There are images of this world that become ingrained in subconscious – images which take months and sometimes years to develop, sometimes emerging fully formed, helping us see and interpret the world in very specific ways. To understand this, I did this small exercise with students to see how they interpreted and viewed leadership in their everyday life. Specifically telling them to look at their own spaces: families, friends, workplaces, and communities, I asked them to understand what they see as good leadership, and how they developed that image of leadership.
And the results were…expected. Typically, students appear to view leadership as a position to be aspired to, and not as an activity which can be undertaken successfully by all of us. This was perhaps the biggest lesson I had to impart in this particular course. However, to bust the myths, one has to first understand the myths. And from this small exercise, these are the prevailing concepts that students use to both understand, and choose their leaders:
1. A good leader is one who has a good personality – there is something irresistibly attractive about this person. Whether it is physical appearance, or accent, she/he draws the public in.
2. A good leader is one who helps us when we have problems – we need them to make change for us. We give them that power, so that our lives become better.
3. Good leaders are primarily concerned about the sanctity of the group. All their efforts should be directed at keeping the group together, and in ensuring that conflicts do not split the group – or ‘spoil’ the group atmosphere. (This is one of the most common statements I encountered). Thus, the leader should protect the group from all kinds of threat: internal and external.

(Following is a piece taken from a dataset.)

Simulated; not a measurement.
{"formula": "MgPd2PtO6", "space_group": "Cmmm", "property": "self-trapping of a carrier as a small polaron", "of": {"carrier": "hole"}, "method": {"name": "r²SCAN supercell at one k-point, searched from several distortions in PBEsol, with the carrier's self-interaction avoided by taking its energy from an orbital of the distorted, neutral cell and its forces from a run with a twentieth of it, and corrected for the cell's size", "program": "VASP 6.6.1, with our DFT code for the permittivities, and pydefect 0.10.1 for the correction", "known_error": "In 34 cases in oxides and halides, of which only three were free holes, it agreed with measurement on whether a carrier traps itself."}, "notes": ["A starting distortion around a single atom was calculated for Pt and O, and for no other element. Much of the valence-band top lies on Pt.", "Only a few of the crystal's bonds and sites were distorted, so a trap elsewhere isn't ruled out.", "The values leave out spin–orbit coupling."], "caution": "The crystal's structure or ground state is in some doubt; see the notes after the results.", "structure": {"cell": {"a": 7.094, "b": 9.887, "c": 3.153}, "sites": [["Mg", "2a", 0, 0, 0], ["Pd", "4f", 0.25, 0.25, 0.5], ["Pt", "2b", 0.5, 0, 0], ["O", "4j", 0, 0.149, 0.5], ["O", "8p", 0.2101, 0.3737, 0]], "relaxed_in": "r²SCAN", "starting_structure": "a calculated one from the Open Quantum Materials Database"}, "values": {"trapping_energy_eV": 0.0}, "ground_state": {"method": "r²SCAN", "program": "our DFT code", "energy_above_hull_meV_per_atom": 39, "magnetic_order": "none"}, "notes_on_the_results": {"notes": ["The supercell has 80 atoms, and its images lie 9.5 Å apart. In that cell, at one mean-value k-point, away from Γ, VASP relaxed six starting distortions with PBEsol, in which none bound the hole, and then the likeliest that hadn't stayed localised with r²SCAN. In r²SCAN, at that k-point, the undistorted cell's highest filled orbital is 92% on Pt and 6% on O, counting only what lies within spheres about the atoms.", "No self-trapped hole was found. Held on and around one Pt (one with 4 O neighbours), it costs 0.7 eV more than a free one in PBEsol. From the likeliest other starting structure it spread too far to count as localised in both functionals, even when the forces that it exerts on the atoms were artificially increased. So the trapping energy is given as 0. A large polaron, wider than the cell, isn't ruled out.", "The remaining notes are on the crystal's structure and ground state.", "In r²SCAN, a gap as narrow as this crystal's is often half the real one, or less.", "Spin–orbit coupling takes the ground state's density of states at the Fermi level from 0.00 to 0.06 per eV per atom."]}, "run_times": {"this_property": ["Our DFT code, r²SCAN single point, 2 runs (10 atoms): 8 s (105 k-points) and 12 s (360 k-points) on 4 vCPUs (AMD EPYC).", "Our DFT code, r²SCAN DFPT permittivity and Born charges with their ground state (10 atoms, 105 k-points): 1.7 min on 16 vCPUs (AMD EPYC).", "Our DFT code, r²SCAN DFPT Γ-point phonons with their ground state (10 atoms, 105 k-points): 9.4 min on 16 vCPUs (AMD EPYC).", "pydefect, finite-size charge corrections: 4 s on 4 vCPUs (Intel Xeon)."]}}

4. The one who makes the decisions is the leader. Students exhibited a particular kind of disdain for opinion-sharing. While the sharing of opinions is important, however the leader has to make the decision – and it is okay if this decision puts a few members in the minority. This is the leader’s prerogative.
The issue here is still that of leadership being out of our reach. The problem when we look at our authorities for answers, when we glamourise leadership is that it becomes equally easy for us to disclaim responsibility of our own lives. Leadership is seen as the talent, or alternatively the burden, of the few who work tirelessly for the rest of us. An equally significant image of leadership that crops up over and over again is that of sacrifice. Giving up our own comforts, our own lives for the pursuit of our dreams, our hopes is another deep-rooted myth which I confronted time and again.

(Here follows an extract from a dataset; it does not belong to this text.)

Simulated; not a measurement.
{"formula": "HgSn3SbP", "space_group": "P2_1/m", "property": "Mössbauer parameters", "of": {"nucleus": "119Sn"}, "method": {"name": "r²SCAN+rVV10", "program": "dft", "known_error": "In our tests its isomer shifts missed 27 measured ones by 0.12 mm/s on average, and its splittings were typically a quarter off, and too large for tin(II)."}, "notes": ["The parameters are for atoms at rest. Velocities are for the γ ray of 23.87 keV. The splitting has the sign of eQVzz, for the excited level's tabulated quadrupole moment Q of −132 mb (Stone, IAEA, INDC(NDS)-0833, 2021). A site's number counts its element's sites in the structure's order.", "The isomer shift is against CaSnO₃ or SnO₂, from the density at the nucleus by a straight line that is fitted to the measured shifts of 27 sites. How well it ranks similar crystals hasn't been tested.", "Spin–orbit coupling is left out, which can move the gradients at and beside Hg, Sn and Sb. In our tests it moved some heavy elements' by next to nothing, and Bi's in Bi₂Se₃ by over half.", "Where the asymmetry is near 1, the signs and Vzz's axis say little."], "structure": {"cell": {"a": 7.206, "b": 4.022, "c": 11.468, "beta": 102.54}, "sites": [["Hg", "2e", 0.1435, 0.25, 0.179], ["Sn", "2e", 0.0674, 0.25, 0.6812], ["Sn", "2e", 0.546, 0.25, 0.6796], ["Sn", "2e", 0.7359, 0.25, 0.0147], ["Sb", "2e", 0.7364, 0.25, 0.4455], ["P", "2e", 0.3799, 0.25, 0.8709]], "relaxed_in": "r²SCAN+rVV10", "starting_structure": "a calculated one from the Alexandria database"}, "values": {"sites": {"Sn1": {"isomer_shift_mm_per_s": 2.88, "quadrupole_splitting_mm_per_s": 0.46, "Vzz_1e21_V_per_m2": 4.87, "asymmetry": 0.98}, "Sn2": {"isomer_shift_mm_per_s": 2.85, "quadrupole_splitting_mm_per_s": -0.31, "Vzz_1e21_V_per_m2": 3.72, "asymmetry": 0.36, "Vzz_axis": "towards a neighbouring P"}, "Sn3": {"isomer_shift_mm_per_s": 2.55, "quadrupole_splitting_mm_per_s": 0.79, "Vzz_1e21_V_per_m2": 8.23, "asymmetry": 0.99}}, "mean_isomer_shift_mm_per_s": 2.76}, "ground_state": {"method": "r²SCAN+rVV10", "program": "dft", "energy_above_hull_meV_per_atom": 83, "magnetic_order": "none"}, "notes_on_the_results": {"notes": ["At Sn1 the asymmetry is so near 1 that the quadrupole splitting and Vzz have no sign.", "At Sn2, a coarser mesh of k-points changes the quadrupole splitting by 0.02 mm/s.", "At Sn3 the asymmetry is so near 1 that the quadrupole splitting and Vzz have no sign.", "By Löwdin's projections, Sn1's valence shell holds 1.74 s and 2.31 p electrons, of which the p orbital along the axis of Vzz holds 0.68 electrons, and the two across it 0.82 each on average; Sn2's valence shell holds 1.73 s and 2.32 p electrons, of which the p orbital along the axis of Vzz holds 0.69 electrons, and the two across it 0.81 each on average; Sn3's valence shell holds 1.67 s and 2.37 p electrons, of which the p orbital along the axis of Vzz holds 0.91 electrons, and the two across it 0.73 each on average. These counts move charge from anions to cations, so they compare only between sites with like neighbours, and to about 0.03 electron. In our tests an imbalance of under 0.2 electron followed the gradient poorly. In a few test crystals an s electron was worth about +3.6 mm/s of shift, and a p electron −0.4."]}, "run_times": {"this_property": ["r²SCAN+rVV10 single point with electric field gradients, 2 runs (12 atoms): 15 s (294 k-points) and 31 s (594 k-points) on 16 vCPUs (AMD EPYC).", "r²SCAN+rVV10 single point (12 atoms, 294 k-points): 26 s on 16 vCPUs (AMD EPYC).", "Together these used 19 vCPU-minutes."]}}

And I will not blame ourselves for upholding and following these principles. For centuries we have glamourised and looked up to those extraordinary men and women who changed our worlds. We have made them our heroes, put them on pedestals, and worshipped at their shrines. However, as the world falls further into incredibly complex problems, pinning our hopes and dreams on a few, extraordinary individuals seems to be rather futile. The more we look to our authorities for answers, the more they fail us, and instead of searching for our own solutions, we mindlessly look for replacements. How long can we continue down this sisyphean path?
Leadership lore today is filled with how everyone can be leaders. Starting with the small,everyday moments where one can impact someone else’s life, to the biggies: managing and leading teams, starting own companies and ventures, identifying and designing creative solutions to deep-rooted, systemic problems. For me, the first step in making leadership available for my student, was to demonstrate that leadership is not something to be scared about. Failure is not something to be ashamed of. By creating spaces in the university where it was okay for students to try and fail, it was okay for students to attempt the impossible, I saw big differences! I am only just starting down this pathway to my own enlightenment, but I do believe I am on the right track.